I'm studying uniform integrability of random variables and am confused by the difference between some definitions regarding $L^p$ spaces. Please let me know why the following is incorrect:
A random variable $X$ is in $L^p(\Omega,\mathcal{F},\mathbb{P})$ for $p\in[1,\infty)$ if $||X||_p = (\mathbb{E}[|X|^p])^{\frac{1}{p}}<\infty$. I'm not sure whether there should be a power of $\frac{1}{p}$ here - I've seen this defined without it. I will continue with $p=1$ as I am not sure whether this exponent is needed in definitions and the $p=1$ case is not affected by this:
$X$ is in $L^1$ if $\mathbb{E}[|X|] = \int_{\Omega}|X|d\mathbb{P}< \infty$. That is to say, $X \in L^1$ if $X$ is $\mathbb{P}$-integrable.
A collection of random variables $\Lambda$ is in $L^1(\Omega,\mathcal{F},\mathbb{P})$ $X \in L^1(\Omega,\mathcal{F},\mathbb{P})$ for all $X \in \Lambda$.
Now a collection random variables $\Lambda$ is $L^1$-bounded if $\sup_{X \in \Lambda} \mathbb{E}[|X|] < \infty$.
My question is: are all random variables or collections of random variables that are in $L^1$ not by definition $L^1$-bounded? A collection is in $L^1$ if all of its random variables are in $L^1$, but if this is the case $\mathbb{E}[|X|]<\infty$ for all $X \in \Lambda$. Then does it not follow that the supremum of these quantities is also bounded? Or is there nuance here that I am missing?
Thanks
**Edit - I have seen a theorem that says: If $\Lambda \subset L^1$ and is uniformly integrable, then $\Lambda$ is $L^1$-bounded. So I guess this answers my question since it implies that being in $L^1$ is not equivalent to being $L^1$ bounded. So could someone please clarify why that is the case? Thanks
EDIT: This is just what @RhysSteele said above, but I already typed up this answer before seeing his.

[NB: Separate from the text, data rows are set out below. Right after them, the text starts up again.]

Relaxed structures: I4/mcm Hf2Si(001) on I-42m V3S(100)

2 cells of Hf2Si(001) on 2 of V3S(100), with [1-10] along [001]; the film is strained by +1.5% and −2.2% in the plane and +0.4% along its normal. The learned potential PET-MAD placed the film on the substrate, for up to three pairs of terminations. DFT then relaxed up to 6 Å on each side of the interface, with the rest of the substrate held and the rest of the film rigid, and the same atoms of each slab alone.

The interface (40 Hf, 24 S, 20 Si and 72 V atoms), relaxed in r2SCAN+rVV10:
156
Lattice="9.0424 0 0 0 9.3823 0 0 0 40.32" pbc="T T F"
V 0 0.001 7.035
V 4.521 0.001 7.035
S 2.261 9.378 7.15
S 6.782 9.378 7.15
V 1.123 2.474 7.731
V 5.644 2.474 7.731
V 3.398 6.916 7.724
V 7.92 6.916 7.724
S 0.003 4.7 7.954
S 4.524 4.7 7.954
V 3.402 1.756 8.34
V 7.923 1.756 8.34
V 1.116 7.619 8.336
V 5.637 7.619 8.336
V 2.265 4.687 8.757
V 6.786 4.687 8.757
V 1.124 0.779 9.353
V 5.645 0.779 9.353
V 3.396 8.6 9.352
V 7.917 8.6 9.352
S 2.22 2.736 10.069
S 6.741 2.736 10.069
V 4.481 3.373 10.099
V 9.002 3.373 10.099
V 0.04 6.009 10.103
V 4.561 6.009 10.103
S 2.302 6.64 10.067
S 6.824 6.64 10.067
V 3.451 0.912 10.992
V 7.972 0.912 10.992
V 1.072 8.467 10.991
V 5.593 8.467 10.991
V 2.259 4.687 11.428
V 6.78 4.687 11.428
V 1.165 1.898 11.987
V 5.686 1.898 11.987
V 3.355 7.482 11.987
V 7.877 7.482 11.987
S 0 4.691 12.07
S 4.521 4.691 12.07
S 2.261 0 12.788
S 6.782 0 12.788
V 3.428 2.813 12.896
V 7.949 2.813 12.896
V 1.093 6.569 12.896
V 5.615 6.569 12.896
V 0 0 13.439
V 4.521 0 13.439
V 1.185 3.834 13.918
V 5.707 3.834 13.918
V 3.336 5.548 13.918
V 7.857 5.548 13.918
V 2.261 1.335 14.774
V 6.782 1.335 14.774
S 0 1.987 14.774
S 4.521 1.987 14.774
S 0 7.396 14.774
S 4.521 7.396 14.774
V 2.261 8.047 14.774
V 6.782 8.047 14.774
V 3.337 3.842 15.63
V 7.85 3.843 15.622
V 1.195 5.542 15.628
V 5.713 5.536 15.622
V 4.502 9.379 16.126
V 9.04 9.381 16.119
V 1.105 2.83 16.629
V 5.599 2.818 16.644
V 3.437 6.53 16.634
V 7.975 6.552 16.644
S 2.239 0.079 16.773
S 6.762 9.338 16.77
V 7.891 1.884 17.521
S 0.005 4.679 17.46
S 4.532 4.696 17.478
V 5.693 7.392 17.599
V 1.205 7.474 17.573
V 3.331 1.963 17.657
V 2.235 4.665 18.206
V 6.809 4.702 18.188
V 5.574 0.861 18.573
V 1.115 1.007 18.645
V 3.364 8.505 18.572
V 7.943 8.482 18.622
V 8.957 6.015 19.349
S 6.791 2.691 19.416
V 0.053 3.341 19.404
V 4.645 3.362 19.405
V 4.399 6.003 19.428
S 2.186 6.62 19.611
S 6.8 6.579 19.648
S 2.344 2.923 19.872
V 5.402 8.336 19.99
V 1.014 8.65 20.034
V 3.502 0.911 20.219
V 7.957 0.885 20.231
Hf 1.127 4.933 21.687
Hf 1.058 1.764 21.751
Hf 7.112 3.388 21.818
Hf 2.866 7.95 21.767
Hf 8.312 7.914 21.763
Hf 5.587 0.243 22.048
Hf 4.054 3.36 22.011
Hf 5.55 6.429 22.036
Si 7.893 0.994 23.041
Si 3.28 0.963 23.079
Si 7.917 5.628 23.176
Si 3.286 5.671 23.227
Hf 1.062 0.082 24.468
Hf 5.591 1.884 24.466
Hf 2.473 3.306 24.473
Hf 8.675 3.301 24.471
Hf 5.598 4.756 24.494
Hf 1.067 6.568 24.482
Hf 4.134 8.015 24.495
Hf 7.044 8.016 24.478
Si 3.319 0.979 25.792
Si 7.85 0.976 25.793
Si 3.317 5.661 25.782
Si 7.861 5.657 25.773
Hf 5.585 0.072 27.056
Hf 1.066 1.869 27.052
Hf 4.156 3.319 27.055
Hf 7.018 3.322 27.053
Hf 1.064 4.763 27.056
Hf 5.587 6.561 27.052
Hf 2.496 8.013 27.053
Hf 8.677 8.01 27.055
Si 3.325 0.973 28.348
Si 7.848 0.974 28.346
Si 3.327 5.665 28.346
Si 7.846 5.664 28.348
Hf 1.064 0.07 29.663
Hf 5.584 1.875 29.657
Hf 2.494 3.321 29.659
Hf 8.677 3.319 29.659
Hf 5.585 4.762 29.663
Hf 1.063 6.566 29.657
Hf 4.156 8.01 29.659
Hf 7.015 8.012 29.659
Si 3.325 0.975 30.941
Si 7.844 0.974 30.94
Si 3.323 5.665 30.94
Si 7.846 5.666 30.941
Hf 5.585 0.164 32.246
Hf 1.063 1.78 32.247
Hf 1.063 4.855 32.246
Hf 5.585 6.471 32.247
Hf 4.041 3.322 32.263
Hf 7.127 3.32 32.265
Hf 2.606 8.011 32.265
Hf 8.562 8.013 32.263
Si 3.328 0.974 33.397
Si 7.843 0.976 33.399
Si 3.322 5.667 33.399
Si 7.849 5.666 33.397

The slab of I-42m V3S(100) alone (24 S and 72 V atoms), relaxed in r2SCAN+rVV10:
96
Lattice="9.0424 0 0 0 9.3823 0 0 0 26.88" pbc="T T F"
V 0 0.001 6.911
V 4.521 0.001 6.911
S 2.261 9.378 7.026
S 6.782 9.378 7.026
V 1.123 2.474 7.607
V 5.644 2.474 7.607
V 3.398 6.916 7.6
V 7.92 6.916 7.6
S 0.003 4.7 7.83
S 4.524 4.7 7.83
V 3.402 1.756 8.216
V 7.923 1.756 8.216
V 1.116 7.619 8.212
V 5.637 7.619 8.212
V 2.265 4.687 8.633
V 6.786 4.687 8.633
V 1.124 0.779 9.229
V 5.645 0.779 9.229
V 3.396 8.6 9.228
V 7.917 8.6 9.228
S 2.22 2.736 9.945
S 6.741 2.736 9.945
S 2.302 6.64 9.943
S 6.824 6.64 9.943
V 4.481 3.373 9.975
V 9.002 3.373 9.975
V 0.04 6.009 9.979
V 4.561 6.009 9.979
V 3.451 0.912 10.868
V 7.972 0.912 10.868
V 1.072 8.467 10.867
V 5.593 8.467 10.867
V 2.259 4.687 11.304
V 6.78 4.687 11.304
V 1.165 1.898 11.863
V 5.686 1.898 11.863
S 0 4.691 11.946
S 4.521 4.691 11.946
V 3.355 7.482 11.863
V 7.877 7.482 11.863
S 2.261 0 12.664
S 6.782 0 12.664
V 3.428 2.813 12.772
V 7.949 2.813 12.772
V 1.093 6.569 12.772
V 5.615 6.569 12.772
V 0 0 13.315
V 4.521 0 13.315
V 1.185 3.834 13.794
V 5.707 3.834 13.794
V 3.336 5.548 13.794
V 7.857 5.548 13.794
V 2.261 1.335 14.65
V 6.782 1.335 14.65
S 0 1.987 14.65
S 4.521 1.987 14.65
S 0 7.396 14.65
S 4.521 7.396 14.65
V 2.261 8.047 14.65
V 6.782 8.047 14.65
V 3.337 3.851 15.504
V 7.858 3.851 15.504
V 1.185 5.532 15.502
V 5.707 5.532 15.502
V 0 0 15.992
V 4.521 0 15.992
V 1.094 2.832 16.494
V 5.615 2.832 16.494
V 3.425 6.553 16.494
V 7.946 6.553 16.494
S 2.26 9.381 16.631
S 6.781 9.381 16.631
S 0.002 4.696 17.362
S 4.524 4.696 17.362
V 3.385 1.949 17.502
V 7.906 1.949 17.502
V 1.134 7.431 17.503
V 5.656 7.431 17.503
V 2.262 4.691 18.075
V 6.783 4.691 18.075
V 1.134 0.844 18.531
V 5.655 0.844 18.531
V 3.386 8.537 18.53
V 7.908 8.537 18.53
V 0.008 3.215 19.15
V 4.529 3.215 19.15
V 4.513 6.17 19.157
V 9.034 6.17 19.157
S 2.268 2.801 19.53
S 6.79 2.801 19.53
S 2.253 6.579 19.532
S 6.774 6.579 19.532
V 3.408 0.821 20.014
V 7.929 0.821 20.014
V 1.116 8.559 20.018
V 5.637 8.559 20.018

The strained slab of I4/mcm Hf2Si(001) alone (40 Hf and 20 Si atoms), relaxed in r2SCAN+rVV10:
60
Lattice="9.0424 0 0 0 9.3823 0 0 0 25.6" pbc="T T F"
Hf 8.515 0.743 7.071
Hf 2.536 2.22 7.087
Hf 5.452 2.221 7.087
Hf 8.515 3.7 7.071
Hf 3.994 5.433 7.071
Hf 0.93 6.911 7.087
Hf 7.057 6.911 7.087
Hf 3.994 8.39 7.071
Si 1.733 4.566 8.26
Si 6.254 4.566 8.261
Si 1.733 9.257 8.26
Si 6.255 9.257 8.26
Hf 3.994 0.766 9.574
Hf 0.91 2.221 9.574
Hf 7.078 2.221 9.574
Hf 3.994 3.675 9.574
Hf 8.515 5.457 9.574
Hf 2.557 6.912 9.574
Hf 5.431 6.912 9.574
Hf 8.515 8.367 9.574
Si 1.732 4.566 10.901
Si 6.255 4.567 10.9
Si 1.734 9.258 10.9
Si 6.253 9.257 10.901
Hf 8.515 0.772 12.181
Hf 2.563 2.221 12.185
Hf 5.425 2.224 12.183
Hf 8.514 3.665 12.186
Hf 3.994 5.463 12.181
Hf 0.904 6.915 12.183
Hf 7.084 6.912 12.185
Hf 3.992 8.356 12.186
Si 1.734 4.567 13.476
Si 6.253 4.566 13.478
Si 1.732 9.258 13.478
Si 6.255 9.259 13.476
Hf 3.992 0.777 14.786
Hf 0.901 2.223 14.789
Hf 7.084 2.221 14.789
Hf 3.992 3.664 14.792
Hf 8.513 5.468 14.786
Hf 2.563 6.912 14.789
Hf 5.422 6.914 14.789
Hf 8.514 8.355 14.792
Si 1.73 4.567 16.07
Si 6.253 4.568 16.07
Si 1.732 9.259 16.07
Si 6.252 9.258 16.07
Hf 8.513 0.682 17.377
Hf 2.448 2.224 17.393
Hf 5.534 2.223 17.395
Hf 8.513 3.758 17.375
Hf 3.992 5.373 17.377
Hf 1.013 6.914 17.395
Hf 6.969 6.915 17.393
Hf 3.992 8.449 17.375
Si 1.729 4.57 18.529
Si 6.256 4.568 18.527
Si 1.735 9.259 18.527
Si 6.25 9.261 18.529

The interface (40 Hf, 24 S, 20 Si and 72 V atoms), relaxed in r2SCAN+rVV10:
156
Lattice="9.0424 0 0 0 9.3823 0 0 0 40.32" pbc="T T F"
S 0.004 4.671 6.952
S 4.526 4.671 6.952
V 1.082 8.015 7.242
V 5.603 8.015 7.242
V 3.448 1.382 7.252
V 7.969 1.382 7.252
V 2.266 4.675 7.742
V 6.787 4.675 7.742
V 1.091 0.825 8.166
V 5.613 0.825 8.166
V 3.438 8.558 8.157
V 7.959 8.558 8.157
S 2.278 2.684 8.895
S 6.8 2.684 8.895
V 4.52 3.302 8.921
V 9.041 3.302 8.921
V 0.012 6.075 8.899
V 4.533 6.075 8.899
S 2.256 6.689 8.865
S 6.777 6.689 8.865
V 3.458 0.866 9.862
V 7.98 0.866 9.862
V 1.072 8.505 9.854
V 5.593 8.505 9.854
V 2.258 4.693 10.242
V 6.779 4.693 10.242
V 1.189 1.91 10.832
V 5.71 1.91 10.832
V 3.337 7.456 10.819
V 7.858 7.456 10.819
S -0.001 4.703 10.873
S 4.521 4.703 10.873
V 3.434 2.835 11.737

Consider $\Omega = [0,1]$ with the Borel $\sigma$-algebra $\mathcal{F}$ and the Lebesgue measure $\lambda$. Then $(\Omega,\mathcal{F},\lambda)$ is a probability space. On this space, define the sequence $(X_n)_{n\in\mathbb{N}}$ by $X_n = n$ for all $n\in\mathbb{N}$. Clearly, $$ \int_0^1 \vert X_n \vert \,\text{d}\lambda = n$$ for all $n\in\mathbb{N}$, i.e. each $X_n$ is integrable, hence $(X_n)_{n\in\mathbb{N}} \subset L^1(\Omega,\mathcal{F},\lambda)$. But clearly, $$ \sup_{n\in\mathbb{N}} \int_0^1 \vert X_n \vert \,\text{d}\lambda = \sup_{n\in\mathbb{N}} n = \infty,$$ which means that the sequence $(X_n)_{n\in\mathbb{N}}$ is not bounded in $L^1(\Omega,\mathcal{F},\lambda)$ even though each random variable is integrable.
Hope this answers your question.